Each day we motored along the canals and lakes, where the bright blue of kingfishers flashed against the green of the palms or the brown of newly ploughed rice paddies. Their vibrancy was matched by that of the gorgeously coloured saris worn by women who seemed to appear out of nowhere on their way to somewhere else, as well as by the garishly painted, geometrically patterned houses that constantly surprised us along the way.
Families and merchants passed by in narrow canoes and small children ran alongside the boat when it veered close to the canal bank. “One pen. You give me one pen,” they called. Forewarned, we had brought a supply of pens to distribute, along with some small koala souvenirs.
On the Sunday, while moored to pick up a few supplies, smartly dressed children in shiny shoes stopped to talk to us on their way to church. They told us their names were Martin and Maria.
We continued cruising the canals, passing through Vembanad Lake, the largest in India, and eventually stopping at Champakulam to look at a historic Christian church established in the 5th century AD. It took a minute to adjust to the sight of women in saris crossing themselves in front of an altar in a Christian church.
Other stops along our way included the site of a one-armed 10th-century stone Buddha in a stupa at Karumadikkuttan, a 35-metre longboat that won four of the local annual "vallam kali" (in English, snake boat races) in recent years and, on our last day, a leisurely paddle through the narrower, water hyacinth-choked canals on a "country boat", the Keralan equivalent of a gondola, complete with gondolier.

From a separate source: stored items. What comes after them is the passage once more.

Calculated properties

crystal, symmetry, system, theory, remark, electron effective mass m* [m0]
ordered InSe₀.₅S₀.₅, P6̄m2, -1% biaxial strain in the (0001) plane, r²SCAN+D3(BJ), -, 0.16
GeSc₂Se₂Te₂, I4̄m2, -, mBJ, -, 0.54
sodium tetrachlorobismuthate, -, atomically thin sheet, r2SCAN, -, 0.60
CdI2-type hafnium(IV) sulfide, -, +3% biaxial strain in the (0001) plane, r2SCAN, doubtful, 0.76
SnCdO2, P4mm, -, PBEsol, -, 0.36
matlockite (PbFCl), -, at 6 GPa, revPBE, -, 0.39
GeSe, -, "sheet, +1.6% biaxial strain in its plane", PBE, -, 0.22
zinc tin trioxide, C2/m, +2% uniaxial strain along [010], PBEsol, -, 0.16
RbAlSiO₄, P6₃, -, r2SCAN, -, 0.47
ordered Ga₀.₅In₁.₅O₃, Cm, +2.4% biaxial strain in the (001) plane, LDA, -, 0.16
copper silver sulfide, Pnma, +1% uniaxial strain along [010], WC, doubtful, 0.46
barium fluorotitanate, R3̄, on the lattice of BaSnF6, PBE, doubtful, 5.47
ordered Sn₀.₂₅Si₀.₇₅O₂, Cmmm, -, GLLB-SC, -, 0.41
cubic hafnium(IV) oxide, Fm3̄m, -, r²SCAN+SOC, -, 0.87
W₂Mo₂SSe₇, P3m1, -1% biaxial strain in the (0001) plane, GFN1-xTB (tight binding), -, 0.96
Mg₃Cd₂Zn₃O₈, P3m1, +3% uniaxial strain along [1-100], PBE, -, 0.19
InGa₂P₃, P3m1, -, PBEsol, -, 0.16
Sr2ZrTiO6, Amm2, started as Amm2, PBE, doubtful, 0.79
Ca₄CCl₄, I4/mmm, -, PBEsol, -, 0.37
Sc3TaO7, C2221, +1% biaxial strain in the (001) plane, revTPSS, -, 1.48
HfTiO4, Pmmn, -, PBEsol, -, 0.92
YScAl₄N₆, Cm, on the lattice of YScGa4N6, mBJ, -, 1.11
cubic antiperovskite Ca₃NAs, -, -, PBE, -, 0.24
YInN₂, P4/nmm, -, PBEsol, -, 0.27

Our cook, Mahesh – our hero – prepared “typical last day” meals for us, with lunch and dinner served on banana leaves and eaten by hand. His chickpea curry, okra curry, "thoran" (a salad of shredded cabbage, grated carrot fried with green chilli, shallots, dill, mustard seeds and a few curry leaves, all tossed with grated coconut) and spicy fried black pomfret were excellent (it was our fault if we ate too much). The local Kerala rice, not as heavy as brown rice but more nutty than basmati, had a great flavour.
Mahesh told us he usually cooked for a hotel restaurant on land but liked to take a break in the fresh air on a houseboat when the opportunity arose, even though the money wasn't as good. We tipped him and the other two staff – Preshan, the captain, and Serdu, the oarsman – well, we hope, and their smiles suggested we might have been on the mark.

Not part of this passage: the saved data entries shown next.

Calculated properties

compound; symmetry; method; result
Ga2RhSc; Cmcm; r2SCAN; "interband ε2 (3 eV) 12; interband ε2 (5 eV) 9.0"
Au4AgSr; F-43m; r2SCAN; "interband ε2 (3 eV) 7.2; interband ε2 (5 eV) 3.6"
Ti2NiAl; P4/mmm; r2SCAN; "interband ε2 (3 eV) 18; interband ε2 (5 eV) 8.4"
ZnAg2La; Fm-3m; r2SCAN; "interband ε2 (0.5 eV) 27; interband ε2 (0.75 eV) 24; interband ε2 (1 eV) 23; interband ε2 (1.25 eV) 30; interband ε2 (1.5 eV) 30; interband ε2 (2 eV) 11"
PtNi2LaB; Imma; r2SCAN; "interband ε2 (3 eV) 12; interband ε2 (5 eV) 7.7"
V3Fe; Pm-3n; r2SCAN; "interband ε2 (0.5 eV) 104; interband ε2 (0.75 eV) 92; interband ε2 (1 eV) 74; interband ε2 (1.25 eV) 66; interband ε2 (1.5 eV) 55; interband ε2 (2 eV) 34"
Hf3CP; Cmcm; r2SCAN; "interband ε2 (0.5 eV) 33; interband ε2 (0.75 eV) 31; interband ε2 (1 eV) 28; interband ε2 (1.25 eV) 28; interband ε2 (1.5 eV) 26; interband ε2 (2 eV) 19"
Fe2CrV5; I4/mmm; r2SCAN; "interband ε2 (3 eV) 25; interband ε2 (5 eV) 9.5"
Zn5Y4Ba; P4/mmm; r2SCAN; "interband ε2 (0.5 eV) 49; interband ε2 (0.75 eV) 30; interband ε2 (1 eV) 19; interband ε2 (1.25 eV) 18; interband ε2 (1.5 eV) 18; interband ε2 (2 eV) 17"
Pt2Rh2Mo; C2/m; r2SCAN; "interband ε2 (0.5 eV) 150; interband ε2 (0.75 eV) 96; interband ε2 (1 eV) 67; interband ε2 (1.25 eV) 54; interband ε2 (1.5 eV) 57; interband ε2 (2 eV) 50"
Ga3AuPt4Y2; P-4m2; r2SCAN; "interband ε2 (3 eV) 9.0; interband ε2 (5 eV) 7.5"
Y7Ge3N2; Cmmm; r2SCAN; "interband ε2 (3 eV) 13; interband ε2 (5 eV) 8.8"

Certainly, the three had been wonderful. Despite our limited ability to communicate in words with each other, they were pleasant company, accommodating, cheery and relaxed. Not to mention the food.
The online reservation site for Indian Rail is irctc.co.in. To negotiate it, it's essential to first Google “tourist tips + India rail travel” and follow directions. We paid about $60 each for first-class tickets from Mumbai to Goa and $45 each for Class 2A from Goa to Alleppey (also called Alappuzha), the starting point for most backwater cruises.
A houseboat in Kerala can be organised via keralamate.com. Three nights for three people on a deluxe, air-conditioned, two-bedroom houseboat costs $US600 ($685) or $US910 for luxury class.